Yes, held the EAT in Lock v British Gas, upholding the submissions of UNISON legal who represented Mr Lock. Domestic legislation is contained in the Working Time Regulations 1998 (‘WTR’) and sections 221-224 of the Employment Rights Act 1996. European Union law is contained in Council Directive 2003/88/EC, the Working Time Directive.
The right to paid leave is a pillar of EU social law from which there can be no derogation.
Mr Lock was paid basic salary and results-based commission but only basic pay during leave. A reference was made to the CJEU. An employment tribunal held that results-based commission must be included when calculating holiday pay and that it was possible to read words into the WTR. British Gas appealed.

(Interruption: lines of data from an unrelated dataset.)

orthorhombic GaNb [Cmcm]; HSE12; frequency of the lowest Γ-point optical mode (negative values denote imaginary frequencies): 89.15 cm⁻¹
tetragonal Co2KP2 [I4/mmm]; SevenNet-l3i5 (machine-learned potential); frequency of the lowest Γ-point optical mode (negative values denote imaginary frequencies): 88.63 cm⁻¹
rhombohedral In5As4Sb [R3m], fixed In5P4Sb cell; DFT (PBEsol); frequency of the lowest Γ-point optical mode (negative values denote imaginary frequencies): 20.40 cm⁻¹
YNi4Sn [Cmmm]; DFT (r2SCAN); frequency of the lowest Γ-point optical mode (negative values denote imaginary frequencies): 92.14 cm⁻¹
orthorhombic Sn3Pt3ScLu2Li3 [Imm2]; PET-OMAD-S (machine-learned potential); frequency of the lowest Γ-point optical mode (negative values denote imaginary frequencies): 49.28 cm⁻¹
monoclinic Pb2Li2S3 [C2/m]; DFT (LDA) (remark: doubtful: it relaxed to a cell whose proportions differ from the given one's by over 8%); frequency of the lowest Γ-point optical mode (negative values denote imaginary frequencies): 55.29 cm⁻¹
orthorhombic Cd5Se3Te2 [Imm2], +1.6% (010) biaxial strain; hybrid DFT (HSE06); frequency of the lowest Γ-point optical mode (negative values denote imaginary frequencies): 32.29 cm⁻¹
orthorhombic PdNb [Pmma]; DFT (PBEsol); frequency of the lowest Γ-point optical mode (negative values denote imaginary frequencies): 76.23 cm⁻¹
rhombohedral Al4PAsSb2 [R3m]; DFT (PBEsol); frequency of the lowest Γ-point optical mode (negative values denote imaginary frequencies): 41.66 cm⁻¹
tetragonal NiPt2Sc [P4/mmm]; SevenNet-l3i5 (machine-learned potential); frequency of the lowest Γ-point optical mode (negative values denote imaginary frequencies): 99.99 cm⁻¹
cubic AgBC4N4 [P-43m], -2% [001] uniaxial strain; DFT (PBEsol); frequency of the lowest Γ-point optical mode (negative values denote imaginary frequencies): 52.93 cm⁻¹; orientationally averaged electronic relative permittivity εr,∞: 2.635; mean long-wavelength refractive index: 1.623; optical anisotropy Δn (ne − no): -0.015
Cu2ZnSiO4 [C2/m]; hybrid DFT (HSE06); frequency of the lowest Γ-point optical mode (negative values denote imaginary frequencies): 113.3 cm⁻¹
trigonal Pb2Cu2ScCa [P-3m1], +0.5% (0001) biaxial strain; DFT (r2SCAN); frequency of the lowest Γ-point optical mode (negative values denote imaginary frequencies): 57.54 cm⁻¹
cubic Ga2PdF6 [Fm-3m]; SevenNet-l3i5 (machine-learned potential); frequency of the lowest Γ-point optical mode (negative values denote imaginary frequencies): -156.7 cm⁻¹
orthorhombic SnGe [Pmna], +2% [010] uniaxial strain; DFT (PBEsol); frequency of the lowest Γ-point optical mode (negative values denote imaginary frequencies): 33.22 cm⁻¹
monoclinic SO3 [P2_1/c]; PET-OMAD-S+D3(BJ) (machine-learned potential); frequency of the lowest Γ-point optical mode (negative values denote imaginary frequencies): 47.48 cm⁻¹
β-cristobalite SiO2 [I-42d]; N12; frequency of the lowest Γ-point optical mode (negative values denote imaginary frequencies): 73.04 cm⁻¹
B2 PdMn [Pm-3m], +2% (110) biaxial strain; DFT (r2SCAN) (remark: not the ground state); frequency of the lowest Γ-point optical mode (negative values denote imaginary frequencies): 178.8 cm⁻¹
Hf3MoSi2 [Cmmm]; DFT (r2SCAN); frequency of the lowest Γ-point optical mode (negative values denote imaginary frequencies): 99.84 cm⁻¹
cubic Au4YMg [F-43m]; BEEF-vdW; frequency of the lowest Γ-point optical mode (negative values denote imaginary frequencies): -35.28 cm⁻¹
rhombohedral Hg3MgS2Se2 [R3m]; MACE-MPA-0 (machine-learned potential); frequency of the lowest Γ-point optical mode (negative values denote imaginary frequencies): 17.19 cm⁻¹
W3Cu2 [I4/mmm]; hybrid DFT (HSE06); frequency of the lowest Γ-point optical mode (negative values denote imaginary frequencies): 104.4 cm⁻¹
tetragonal Hg3MgSe4 [I-42m]; DFT (PBEsol); frequency of the lowest Γ-point optical mode (negative values denote imaginary frequencies): 22.33 cm⁻¹; average lattice thermal conductivity at room temperature: 0.806 W/m·K; κL along the c axis at room temperature: 0.739 W/m·K; orientation-averaged phonon thermal conductivity at room temperature for isotopically pure material: 0.808 W/m·K
tetragonal HfOS [P4/nmm]; DFT (r2SCAN); frequency of the lowest Γ-point optical mode (negative values denote imaginary frequencies): 123.5 cm⁻¹; average lattice thermal conductivity at room temperature: 14.29 W/m·K; κph(300 K) perpendicular to the c axis: 16.99 W/m·K; κL along the c axis at room temperature: 8.888 W/m·K; orientation-averaged phonon thermal conductivity at room temperature for isotopically pure material: 14.40 W/m·K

The EAT dismissed the appeal. It is permissible – and indeed necessary – to imply words into the WTR to comply with EU law. Parliament’s intention must have been to comply with EU law. Following Bear Scotland (concerning guaranteed overtime), the EAT saw no reason to depart from the reasoning of Langstaff J. The EAT considered a number of other authorities including the Court of Appeal decisions in Bamsey and Evans but concluded that Bear is correct. The EAT is not bound by its own previous decisions but they are persuasive and may only be departed from if manifestly wrong or in other exceptional circumstances. Such departure could not be justified.